ThreadPoolExecutor is a class from the concurrent.futures module that allows you to manage a pool of threads for concurrent execution.

Code Explanation:

  1. ThreadPoolExecutor() creates a thread pool for concurrent execution.
  2. executor.submit(task, task_duration) schedules the task function to run with task_duration as its argument, repeating for num_tasks.
  3. concurrent.futures.wait(futures) waits for all scheduled tasks to complete.
# Measure execution time using ThreadPoolExecutor
start_time = time.time()
with concurrent.futures.ThreadPoolExecutor() as executor:
    futures = [executor.submit(task, task_duration) for _ in range(num_tasks)]
    concurrent.futures.wait(futures)
thread_pool_time = time.time() - start_time

Note: You can specify the maximum number of threads(max_workers=4) in the pool by passing the max_workers parameter to ThreadPoolExecutor().

3. Function using ProcessPoolExecutor()

ProcessPoolExecutor is also a class from the concurrent.futures module that manages a pool of processes for parallel execution.

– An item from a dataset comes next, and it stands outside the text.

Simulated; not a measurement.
{"title": "Selective deposition: binding and first reactions of SiHCl₃ [trichlorosilane] on Si₀.₅Ge₀.₅(100)-(2×1), with one H on each dimer atom", "notation": "A star marks what is bound to the surface.", "series": [{"series": "Selective deposition: SiHCl₃ [trichlorosilane] on each surface", "what_changes": "the surface"}, {"series": "Selective deposition: each precursor on Si₀.₅Ge₀.₅(100)-(2×1), with one H on each dimer atom", "what_changes": "the precursor"}], "method": {"slab": "The slab was cut from the bulk crystal, with 7 atomic layers and an H-capped back. The lowest 2 layers and their H are held. For this record DFT relaxed all but the 32 held atoms of the slab's 80 (Ge₂₈Si₂₈H₂₄), in a periodic cell of 11.07 by 11.07 Å at 90° (1.22 nm²) that is 27.5 Å high.", "dft": "Plane-wave PAW DFT, with a cutoff of 510 eV (around which the plane waves fade out), a 2×2 mesh of k-points shifted from Γ by 0.5 and 0.5 of a step, Gaussian smearing of 0.01 eV and a dipole correction. Each gas is one molecule in a box, at the same cutoff. Structures were converged on r²SCAN+rVV10's own forces, to 0.03 eV/Å unless a doubt says otherwise, by our optimiser, in which a learned potential only chooses the next point. Each energy is then a single point with a search for lower electronic states, magnetic ones included. The values in HSE06-D3(BJ), optB88-vdW, rev-vdW-DF2 and ωB97M-V are such single points on r²SCAN+rVV10's structures, and not those methods' own minima or saddles.", "search_for_poses": "Poses of the whole molecule were proposed by the learned potential PET-MAD-S 1.6.0 and another learned potential, from 208 starts and by brief heating. DFT relaxed 6 of the lowest. The bound state is the lowest that stayed whole, of those and of the reactions' own starts, and a lower one may exist.", "search_for_reactions": "The sorts of reaction were chosen by rule, from the molecule's groups and the face's sites. Each was searched with the potential PET-MAD (PET-MAD-S 1.6, learned from r²SCAN without spin), with D3(BJ) added, from many docked starts at a few sites of each kind and from the lowest poses, by climbing from half-made bonds and by driving them. A second search with a learned potential proposed further paths. DFT followed the likeliest paths of the likeliest sorts, going by their tops and by how firmly their products are held. A product is its own path's, and a lower one may lie at another site. A saddle has a negative curvature in DFT, and was followed down on both sides. No barrier was searched for between the gas, the bound state and a path's own start. A lower path, or another reaction altogether, may exist.", "warnings": "The optimiser's points go through the program's interface for dynamics, which can warn of a trajectory's energy whenever the search jumps to an unrelated structure. A real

# Measure execution time using ProcessPoolExecutor
start_time = time.time()
with concurrent.futures.ProcessPoolExecutor() as executor:
    futures = [executor.submit(task, task_duration) for _ in range(num_tasks)]
    concurrent.futures.wait(futures)
process_pool_time = time.time() - start_time

Note: Just like ThreadPoolExecutor we can use (max_workers=4) in ProcessPoolExecutor().

Displaying Output

print("\nSummary statistics from one of the tasks:")
result

Summary statistics from one of the tasks:
sales branded_search_spend nonbranded_search_spend facebook_spend
count 260.00 260.00 260.00 260.00
mean 68107.55 2033.68 402.38 1015.26
std 19608.83 902.96 200.05 453.05
min 29088.00 1375.92 229.32 660.23
25% 54405.00 1556.10 238.68 772.04
50% 64442.07 1606.80 351.00 827.19
75% 83872.11 1928.16 478.38 997.54
max 113762.88 7800.00 1093.69 3900.00

Display the result timing for all 3 methods

# Display the results
print(f"Sequential execution time: {sequential_time:.2f} seconds")
print(f"ThreadPoolExecutor time: {thread_pool_time:.2f} seconds")
print(f"ProcessPoolExecutor time: {process_pool_time:.2f} seconds")
Methods Time Taken
Sequential execution time 5.06 seconds
ThreadPoolExecutor time 1.05 seconds
ProcessPoolExecutor time 0.27 seconds

Inference

ThreadPoolExecutor cut execution time from 5.06 to 1.05 seconds, and ProcessPoolExecutor reduced it further to 0.27 seconds, showing superior performance for CPU-bound tasks.

Conclusion

ThreadPoolExecutor is ideal for tasks that involve significant waiting, as it efficiently manages multiple threads within the same process. ProcessPoolExecutor is best for CPU-intensive tasks, providing true parallelism by using separate processes. Selecting the right executor enhances performance by aligning the concurrency model with the specific needs of your tasks.